**Work order:** Your output should be the lines of the entries below, exactly, from the first one through the line that holds "Pd 0 5.62 10.371".

▬▬▬

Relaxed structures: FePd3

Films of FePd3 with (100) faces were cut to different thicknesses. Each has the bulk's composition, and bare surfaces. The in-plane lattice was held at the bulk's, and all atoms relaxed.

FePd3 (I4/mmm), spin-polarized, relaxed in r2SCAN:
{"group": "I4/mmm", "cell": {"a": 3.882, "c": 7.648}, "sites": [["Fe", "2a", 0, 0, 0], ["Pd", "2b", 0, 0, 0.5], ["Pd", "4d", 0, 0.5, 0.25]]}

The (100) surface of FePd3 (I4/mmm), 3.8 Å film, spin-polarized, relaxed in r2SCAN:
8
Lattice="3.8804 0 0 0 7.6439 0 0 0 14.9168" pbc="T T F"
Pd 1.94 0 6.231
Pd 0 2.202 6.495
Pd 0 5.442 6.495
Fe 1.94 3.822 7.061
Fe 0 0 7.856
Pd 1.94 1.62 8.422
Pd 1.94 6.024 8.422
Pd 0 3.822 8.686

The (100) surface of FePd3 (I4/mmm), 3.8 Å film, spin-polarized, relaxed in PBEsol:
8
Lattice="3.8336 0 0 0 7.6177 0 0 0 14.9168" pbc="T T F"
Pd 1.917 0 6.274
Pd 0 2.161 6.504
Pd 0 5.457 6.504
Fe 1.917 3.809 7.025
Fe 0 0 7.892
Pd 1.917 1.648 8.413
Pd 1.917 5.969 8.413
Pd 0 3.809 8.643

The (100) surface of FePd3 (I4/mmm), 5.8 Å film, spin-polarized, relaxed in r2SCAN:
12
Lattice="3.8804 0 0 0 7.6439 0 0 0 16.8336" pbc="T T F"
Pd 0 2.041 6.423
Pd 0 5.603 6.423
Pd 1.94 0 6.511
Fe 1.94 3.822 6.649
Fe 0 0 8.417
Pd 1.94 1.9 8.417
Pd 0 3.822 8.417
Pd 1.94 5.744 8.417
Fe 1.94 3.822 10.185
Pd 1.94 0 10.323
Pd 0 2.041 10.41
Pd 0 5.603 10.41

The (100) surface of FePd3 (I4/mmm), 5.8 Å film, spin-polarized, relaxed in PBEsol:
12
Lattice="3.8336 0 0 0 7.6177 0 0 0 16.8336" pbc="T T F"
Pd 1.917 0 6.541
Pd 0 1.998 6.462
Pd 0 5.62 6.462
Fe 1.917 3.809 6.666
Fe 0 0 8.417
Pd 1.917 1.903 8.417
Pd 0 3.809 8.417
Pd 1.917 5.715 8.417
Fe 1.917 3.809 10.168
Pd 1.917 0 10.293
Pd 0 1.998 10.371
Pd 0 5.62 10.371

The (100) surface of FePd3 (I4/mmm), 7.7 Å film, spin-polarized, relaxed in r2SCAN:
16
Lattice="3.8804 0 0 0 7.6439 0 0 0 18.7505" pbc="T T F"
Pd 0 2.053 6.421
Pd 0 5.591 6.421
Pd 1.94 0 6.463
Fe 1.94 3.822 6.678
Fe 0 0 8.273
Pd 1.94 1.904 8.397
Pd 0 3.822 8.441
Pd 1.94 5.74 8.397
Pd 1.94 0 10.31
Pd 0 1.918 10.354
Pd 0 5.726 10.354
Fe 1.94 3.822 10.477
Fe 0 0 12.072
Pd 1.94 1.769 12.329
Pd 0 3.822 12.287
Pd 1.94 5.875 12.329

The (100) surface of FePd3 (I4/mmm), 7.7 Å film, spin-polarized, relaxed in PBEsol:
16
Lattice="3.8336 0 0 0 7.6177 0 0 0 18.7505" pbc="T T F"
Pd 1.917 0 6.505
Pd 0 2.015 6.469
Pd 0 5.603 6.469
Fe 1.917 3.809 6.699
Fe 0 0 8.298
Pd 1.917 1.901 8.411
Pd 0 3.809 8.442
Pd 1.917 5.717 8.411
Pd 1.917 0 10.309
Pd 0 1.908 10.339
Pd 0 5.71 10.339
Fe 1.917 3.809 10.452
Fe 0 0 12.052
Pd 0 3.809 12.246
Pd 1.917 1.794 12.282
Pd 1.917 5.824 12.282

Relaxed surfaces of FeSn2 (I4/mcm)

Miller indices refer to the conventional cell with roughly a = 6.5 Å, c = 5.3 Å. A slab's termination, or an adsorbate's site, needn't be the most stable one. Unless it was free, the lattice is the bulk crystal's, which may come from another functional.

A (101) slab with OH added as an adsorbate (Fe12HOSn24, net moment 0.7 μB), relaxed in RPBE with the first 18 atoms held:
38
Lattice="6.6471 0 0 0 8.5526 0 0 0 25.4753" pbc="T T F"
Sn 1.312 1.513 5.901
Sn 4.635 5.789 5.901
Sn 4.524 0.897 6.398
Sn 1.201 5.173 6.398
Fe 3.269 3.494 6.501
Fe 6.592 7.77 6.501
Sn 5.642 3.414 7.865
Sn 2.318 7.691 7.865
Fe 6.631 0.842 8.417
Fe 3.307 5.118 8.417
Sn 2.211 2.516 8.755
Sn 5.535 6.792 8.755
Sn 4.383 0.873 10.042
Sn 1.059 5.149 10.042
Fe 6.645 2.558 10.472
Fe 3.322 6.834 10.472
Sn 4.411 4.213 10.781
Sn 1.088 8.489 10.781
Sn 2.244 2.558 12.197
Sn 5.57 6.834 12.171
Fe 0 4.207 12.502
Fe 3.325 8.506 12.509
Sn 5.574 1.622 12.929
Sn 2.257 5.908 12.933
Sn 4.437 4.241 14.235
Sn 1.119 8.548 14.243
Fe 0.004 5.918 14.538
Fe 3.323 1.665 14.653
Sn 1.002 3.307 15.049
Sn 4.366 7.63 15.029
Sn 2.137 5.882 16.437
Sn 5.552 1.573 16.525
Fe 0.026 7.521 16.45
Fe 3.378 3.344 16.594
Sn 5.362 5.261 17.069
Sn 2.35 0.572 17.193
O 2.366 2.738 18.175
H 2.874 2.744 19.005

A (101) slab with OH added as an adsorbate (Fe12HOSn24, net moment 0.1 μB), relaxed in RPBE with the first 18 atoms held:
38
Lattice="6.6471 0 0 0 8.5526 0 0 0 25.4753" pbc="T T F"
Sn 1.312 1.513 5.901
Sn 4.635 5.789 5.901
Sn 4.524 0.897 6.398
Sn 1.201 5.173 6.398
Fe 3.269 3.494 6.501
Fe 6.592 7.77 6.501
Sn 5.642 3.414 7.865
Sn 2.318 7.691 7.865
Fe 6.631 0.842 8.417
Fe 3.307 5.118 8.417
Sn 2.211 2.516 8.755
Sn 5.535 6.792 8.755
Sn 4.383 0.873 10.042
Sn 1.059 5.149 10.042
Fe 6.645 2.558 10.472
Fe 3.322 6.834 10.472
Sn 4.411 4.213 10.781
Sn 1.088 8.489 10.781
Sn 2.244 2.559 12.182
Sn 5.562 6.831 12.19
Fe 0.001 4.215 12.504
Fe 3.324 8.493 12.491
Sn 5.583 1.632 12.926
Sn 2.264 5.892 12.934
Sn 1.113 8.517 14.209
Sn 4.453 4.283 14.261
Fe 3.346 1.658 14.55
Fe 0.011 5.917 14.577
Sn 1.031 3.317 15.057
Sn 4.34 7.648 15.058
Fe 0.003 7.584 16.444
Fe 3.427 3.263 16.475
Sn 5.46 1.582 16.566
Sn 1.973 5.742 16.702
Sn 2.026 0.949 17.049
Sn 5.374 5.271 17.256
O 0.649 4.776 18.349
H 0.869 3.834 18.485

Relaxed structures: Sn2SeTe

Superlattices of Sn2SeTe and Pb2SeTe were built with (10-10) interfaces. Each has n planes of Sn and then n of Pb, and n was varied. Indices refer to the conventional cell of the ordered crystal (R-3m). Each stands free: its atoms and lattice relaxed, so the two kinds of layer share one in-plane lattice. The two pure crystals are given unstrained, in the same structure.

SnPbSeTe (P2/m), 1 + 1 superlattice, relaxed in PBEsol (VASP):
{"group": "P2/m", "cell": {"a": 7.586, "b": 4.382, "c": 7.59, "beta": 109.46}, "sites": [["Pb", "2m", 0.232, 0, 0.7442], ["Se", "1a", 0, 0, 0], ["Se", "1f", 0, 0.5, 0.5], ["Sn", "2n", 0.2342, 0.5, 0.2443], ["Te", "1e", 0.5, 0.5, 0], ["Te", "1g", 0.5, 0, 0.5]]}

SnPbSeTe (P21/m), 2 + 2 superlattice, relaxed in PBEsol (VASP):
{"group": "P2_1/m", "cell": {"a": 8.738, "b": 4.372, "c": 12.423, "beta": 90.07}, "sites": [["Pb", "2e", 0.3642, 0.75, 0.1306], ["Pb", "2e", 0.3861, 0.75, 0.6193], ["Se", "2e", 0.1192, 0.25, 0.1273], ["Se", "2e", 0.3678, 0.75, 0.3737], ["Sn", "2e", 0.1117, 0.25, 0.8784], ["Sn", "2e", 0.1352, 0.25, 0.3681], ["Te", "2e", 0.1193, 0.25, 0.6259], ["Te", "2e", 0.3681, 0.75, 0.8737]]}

▬▬▬

**Task output:**
Relaxed structures: FePd3

Films of FePd3 with (100) faces were cut to different thicknesses. Each has the bulk's composition, and bare surfaces. The in-plane lattice was held at the bulk's, and all atoms relaxed.

FePd3 (I4/mmm), spin-polarized, relaxed in r2SCAN:
{"group": "I4/mmm", "cell": {"a": 3.882, "c": 7.648}, "sites": [["Fe", "2a", 0, 0, 0], ["Pd", "2b", 0, 0, 0.5], ["Pd", "4d", 0, 0.5, 0.25]]}

The (100) surface of FePd3 (I4/mmm), 3.8 Å film, spin-polarized, relaxed in r2SCAN:
8
Lattice="3.8804 0 0 0 7.6439 0 0 0 14.9168" pbc="T T F"
Pd 1.94 0 6.231
Pd 0 2.202 6.495
Pd 0 5.442 6.495
Fe 1.94 3.822 7.061
Fe 0 0 7.856
Pd 1.94 1.62 8.422
Pd 1.94 6.024 8.422
Pd 0 3.822 8.686

The (100) surface of FePd3 (I4/mmm), 3.8 Å film, spin-polarized, relaxed in PBEsol:
8
Lattice="3.8336 0 0 0 7.6177 0 0 0 14.9168" pbc="T T F"
Pd 1.917 0 6.274
Pd 0 2.161 6.504
Pd 0 5.457 6.504
Fe 1.917 3.809 7.025
Fe 0 0 7.892
Pd 1.917 1.648 8.413
Pd 1.917 5.969 8.413
Pd 0 3.809 8.643

The (100) surface of FePd3 (I4/mmm), 5.8 Å film, spin-polarized, relaxed in r2SCAN:
12
Lattice="3.8804 0 0 0 7.6439 0 0 0 16.8336" pbc="T T F"
Pd 0 2.041 6.423
Pd 0 5.603 6.423
Pd 1.94 0 6.511
Fe 1.94 3.822 6.649
Fe 0 0 8.417
Pd 1.94 1.9 8.417
Pd 0 3.822 8.417
Pd 1.94 5.744 8.417
Fe 1.94 3.822 10.185
Pd 1.94 0 10.323
Pd 0 2.041 10.41
Pd 0 5.603 10.41

The (100) surface of FePd3 (I4/mmm), 5.8 Å film, spin-polarized, relaxed in PBEsol:
12
Lattice="3.8336 0 0 0 7.6177 0 0 0 16.8336" pbc="T T F"
Pd 1.917 0 6.541
Pd 0 1.998 6.462
Pd 0 5.62 6.462
Fe 1.917 3.809 6.666
Fe 0 0 8.417
Pd 1.917 1.903 8.417
Pd 0 3.809 8.417
Pd 1.917 5.715 8.417
Fe 1.917 3.809 10.168
Pd 1.917 0 10.293
Pd 0 1.998 10.371
Pd 0 5.62 10.371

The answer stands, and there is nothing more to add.